In the past, the business environment changed at such a pace that intuition was more likely to still apply to the current decision, in other words it was regarded as a relatively appropriate way of evaluating a situation and reaching a conclusion. However, today, the pace of business change and the complexity of the business environment means that in almost ALL situations, the context in which the previous pattern was evaluated is NOT appropriate today. This means that intuition alone is not a reliable basis upon which to base a decision.
This change in business environment has come about so rapidly that many senior managers and executives who have successfully employed intuition in the past are resistant to the suggestion that in most situations intuition no longer applies, and are reluctant to resist from employing the practice as a decision making tool today.
Whilst the original patterns may be combined or extended, the brain does not readily restructure them. Insight and humour both require restructuring of patterns – and as such an individuals insightfulness or sense of humour largely depends upon how rigid their minds are in controlling existing patterns.
Creativity also requires more of a letting go of the old pattern, rather than a restructuring. If we hold on to past patterns, we restrict our ability to relate to new patterns.
Lateral thinking is concerned with the generation of new ideas – which in turn act as catalysts for change and progress in every part of life – relationships, personal growth, business, science and politics. It requires us to let go of the constraints of old ideas. For more on innovation.
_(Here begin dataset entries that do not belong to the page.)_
| Compound | Space group | Functional | Interband ε2 at 5 eV |
|---|---|---|---|
| ScHf₂Ir₃ intermetallic | P4/mmm | ML-r2SCAN | 16 |
| Ti₇Cd₂Al₂C₄ (titanium cadmium aluminum carbide) | P3̄m1 | ML-r2SCAN | 11 |
| HfAu5Al4 | P4/mmm | ML-r2SCAN | 5.2 |
| Ta3W3Mo2 | Immm | ML-r2SCAN | 20 |
| La₂CoPtAg intermetallic | P4/nmm | ML-r2SCAN | 6.9 |
| Sc₃₂Sb₃AsSe₁₂S₁₂ | P4mm | ML-r2SCAN | 7.2 |
| ScZnHf₂ intermetallic | P4/mmm | ML-r2SCAN | 6.9 |
| Ta₃Cr₈Rh₁₀ intermetallic | I4/mmm | ML-r2SCAN | 10 |
| Ir₂Lu₂O₇ pyrochlore | - | ML-r2SCAN | 4.0 |
| VWRhRu | I-4m2 | ML-r2SCAN | 13 |
| ZrNbMoZn intermetallic | F4̄3m | ML-r2SCAN | 11 |
| Sr₂La₆Ga₃ intermetallic | P6̄2m | ML-r2SCAN | 4.6 |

# Estimates from a network trained on simulations for possibly hypothetical materials

CrMnZrN (space group P-3m1) by ML-r²SCAN -> estimated electronic band gap 0.00 eV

compound & space group & case & method & remark & result \\
\hline
C18H10Br8ZnF4N2S2 & P-1 & - & ML-r2SCAN+rVV10 & - & shear modulus 6 GPa \\
Hf2CrRh & P4/mmm & (102) surface & ML-r²SCAN & - & work function 4.2 eV \\
GaTiTaO6 & P-421m & - & ML-r²SCAN & - & formation energy -2.9 eV/atom \\
GaMo$_{3}$O$_{6}$ & R3, #146 & oxygen-site vacancy (VO) & ML-r2SCAN with HSE06 band edges & further charges may be stable & transition level above valence band (0/-1) 2.2 eV \\
Rb$_{2}$TlNp$_{2}$O$_{7}$ & I4/mmm, #139 & - & ML-r²SCAN & - & hole mass 11 m_e \\
KLa$_{9}$Ti$_{4}$O$_{24}$ & I4/m, #87 & - & ML-r²SCAN & - & mean electron effective mass 7 m_e \\
glassy La$_{16.8}$Si$_{13.4}$Al$_{7.1}$O$_{62.7}$ & - & - & ML-r²SCAN & a learned potential made the glass & formation energy -3.4 eV/atom \\
melt-quenched amorphous molybdenum-hafnium-titanium-tungsten (64 at.% Mo, 20 at.% Hf, 9 at.% Ti and 7 at.% W) & - & - & ML-r²SCAN & a learned potential made the glass & density 11.1 g/cm³ \\
melt-quenched amorphous tungsten-magnesium (62 at.% W and 38 at.% Mg) & - & - & ML-r²SCAN & a learned potential made the glass & density 11.4 g/cm³ \\
glassy In$_{19.7}$P$_{16.1}$O$_{52.6}$N$_{11.5}$ & - & - & ML-r2SCAN+rVV10 & a learned potential made the glass & formation energy -1.9 eV/atom \\
SnO monolayer/Au(110) interface & - & - & ML-r2SCAN+rVV10 & - & unrelaxed work of separation 1.2 J/m² \\
RuFe$_{3}$ & Pm$\bar{3}$m, #221 & (100) facet & ML-LDA & - & work function 4.7 eV \\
# A fitted model's guesses for real and hypothetical materials (not first-principles results)

Formula  Symmetry  System  Method  Remark  Result
AgSe  P-1, #2  -  ML-r2SCAN+rVV10  -  static dielectric constant 17.6
CuGa5S8  R-3  (10-14) surface, from the bulk band edges  ML-HSE06  -  ionization potential 6.27 eV
Zr5O(1 0 0) surface  C2/c, #15  -  ML-r²SCAN  -  surface energy 1.87 J/m2
Ta2N(10-11) surface  P-3m1, #164  -  ML-GGA-PBEsol  -  surface energy 2.79 J/m2
CaCO3  Pnma  -  ML-HSE06  -  static dielectric constant 8.9
Sm2Zn17  R-3m, #166  neutral Zn vacancy (V(Zn)), Zn-rich limit  ML-r²SCAN  -  formation energy 0.92 eV
a-P15Ge6Te75Se4  -  -  ML-r2SCAN with HSE06's shift  a learned potential made the glass; this method failed a lab check  predicted Tauc gap 0.55 eV
amorphous Si48La31Ta21 oxynitride with 30% N  -  -  ML-r²SCAN  a learned potential made the glass  static dielectric constant 15.2
AgAl5Te8  P-42m  -  ML-HSE06+D3  -  predicted band gap 1.65 eV
SiTaTe4  P2/c, #13  -  ML-r2SCAN+rVV10  -  plasma frequency 2.21 eV
Mg2AgSeSBr  C2, #5  -  ML-r²SCAN  -  shear modulus 11.6 GPa
La(111)/N-ended Ta2N(−12−11) interface  -  -  ML-r2SCAN+rVV10  this method failed a lab check  work of separation 2.83 J/m²
film of tetragonal PrOCl(001) on cubic PbSe(110), coincidence cell 2  -  -  ML-r2SCAN+rVV10 with HSE06 band edges  4f levels left out  valence offset (film less substrate) -3.12 eV
MgCoAs2O7  P2_1/c, #14  -  ML-HSE06  -  electronic permittivity 3.08
cubic TaIr3(100) on an orthorhombic Pd2B(101) substrate  -  -  ML-r2SCAN+rVV10  this method failed a lab check  work of separation 4.32 J/m²
amorphous Sc51Si49 oxynitride with 40% N  -  -  ML-r²SCAN  a learned potential made the glass  formation energy -2.49 eV/atom
CaLaTi2O6  Pc, #7  -  ML-r2SCAN+U  -  shear modulus 85 GPa
Ba3V3C4  P1, #1  -  ML-r²SCAN  -  formation energy -0.20 eV/atom
YGaTeO6  P-31c  -  ML-r2SCAN+U  without LO-TO splitting  highest zone-center phonon 745 cm-1
Fe2CuB  Cmcm  -  ML-r²SCAN  -  shear modulus 98 GPa
amorphous B0.9Zn0.1O1.45 on GaN  -  -  ML-r2SCAN with hybrid band edges  a learned potential made the glass; this method failed a lab check  electron barrier 4.13 eV
α-Tb2S3  -  Hf dopant on a Tb site (Hf(Tb))  ML-r2SCAN with HSE06 band edges  further charges may be stable; 4f levels left out  transition level above valence band (0/-1) 1.74 eV
LaGa0.25In0.75O3/BaTiO3 heterojunction (substrate: BiScO3(001))  -  -  an ML model of a dielectric-dependent hybrid + spin-orbit coupling  this method failed a lab check  electron barrier from the first layer into the second -1.71 eV
Zr10CoSb5  I422  -  ML-r²SCAN  -  shear modulus 61 GPa
GaAs/In0.5Al0.5As on In0.375Ga0.625As(001)  -  -  ML-HSE06 + spin-orbit coupling  this method failed a lab check  hole barrier from the first layer into the second 0.36 eV
BaYLiTe3  Cmcm, #63  Y-on-Ba antisite defect (Y(Ba)), in the growth regime where the defect forms most readily  ML-r2SCAN+rVV10 with HSE06 band edges  further charges may be stable  formation energy with Fermi level in mid gap 0.22 eV
CsBa4PH2SO5  P-1, #2  -  ML-r²SCAN  -  hole mass 6.1 m_e
CoCdVO4  Cmcm, #63  -  ML-r²SCAN  -  electronic permittivity by r2SCAN 5.23
Pd6Cu5Bi  P4/mmm, #123  -  ML-r²SCAN  -  plasma frequency 4.61 eV
TaOsC  P3m1, #156  pair of Ta_Os and Os_Ta antisite defects, charge: 0  ML-r²SCAN  -  energy to exchange two nearby atoms 0.52 eV
HfN(100)/single-layer WSSe (S side down) junction  -  -  ML-r2SCAN+rVV10 with HSE06 band edges  this method failed a lab check  electron barrier 0.37 eV
Zn2Sn2As3P  C2, #5  P vacancy (V(P))  ML-HSE06  further charges may be stable  transition level above valence band (+1/0) 0.42 eV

The other problem with preset patterns is that we tend to make assumptions based on our previous experience with the pattern and jump to illogical conclusions.
This is the basis of the process of brainstorming. The first session is purely generative, with no judgment or evaluation of ideas proposed. The subsequent sessions start evaluating the ideas in terms of the final desired goal and other resources and knowledge available.
Business intelligence is designed to detect patterns from vast volumes of information that relate to business today. These patterns are purely objective and free from human bias and interpretation, making them a more reliable basis of decision making.
Using analytical and modeling tools we can build scenarios by extending the patterns into various contexts to gain insight into the outcome of various business interventions. Such tools apply the knowledge of the past to the logic of the present and future. They are capable of filtering data for relevance at a speed far beyond that of the human brain. This speed is not so much in terms of processing capability – but in terms of handling the complexity of multiple dimensions [considerations] which must be applied to the information.
Humans no longer have a workable capability to identify all relevant information and to analyse it to identify key patterns. What we do retain, is the selective ability to determine action to be taken based on the outcomes of the BI tools.
In certain instances, decisions that are regularly repeated with limited outcome options can be automated, as in Operational BI. You can guess that the 80:20 rules applies here in operations such as supply chain – where decisions are highly driven by quantitative data.
However, there will always be the 20 percent that require more complex consideration, where cognitive elements cannot be reduced to a mathematical function. This is where emotional intelligence helps considerably, in helping decision makers be more aware of any subconscious biases they have. Once you are aware of your biases, you can run decisions through a quick mental checklist to ensure that your decisions are as objective as possible.
Emotionally-driven decisions are messy – even with all the data, and all the self-awareness, we can still struggle to accept a final decision and/or outcome. This is where real leaders are made!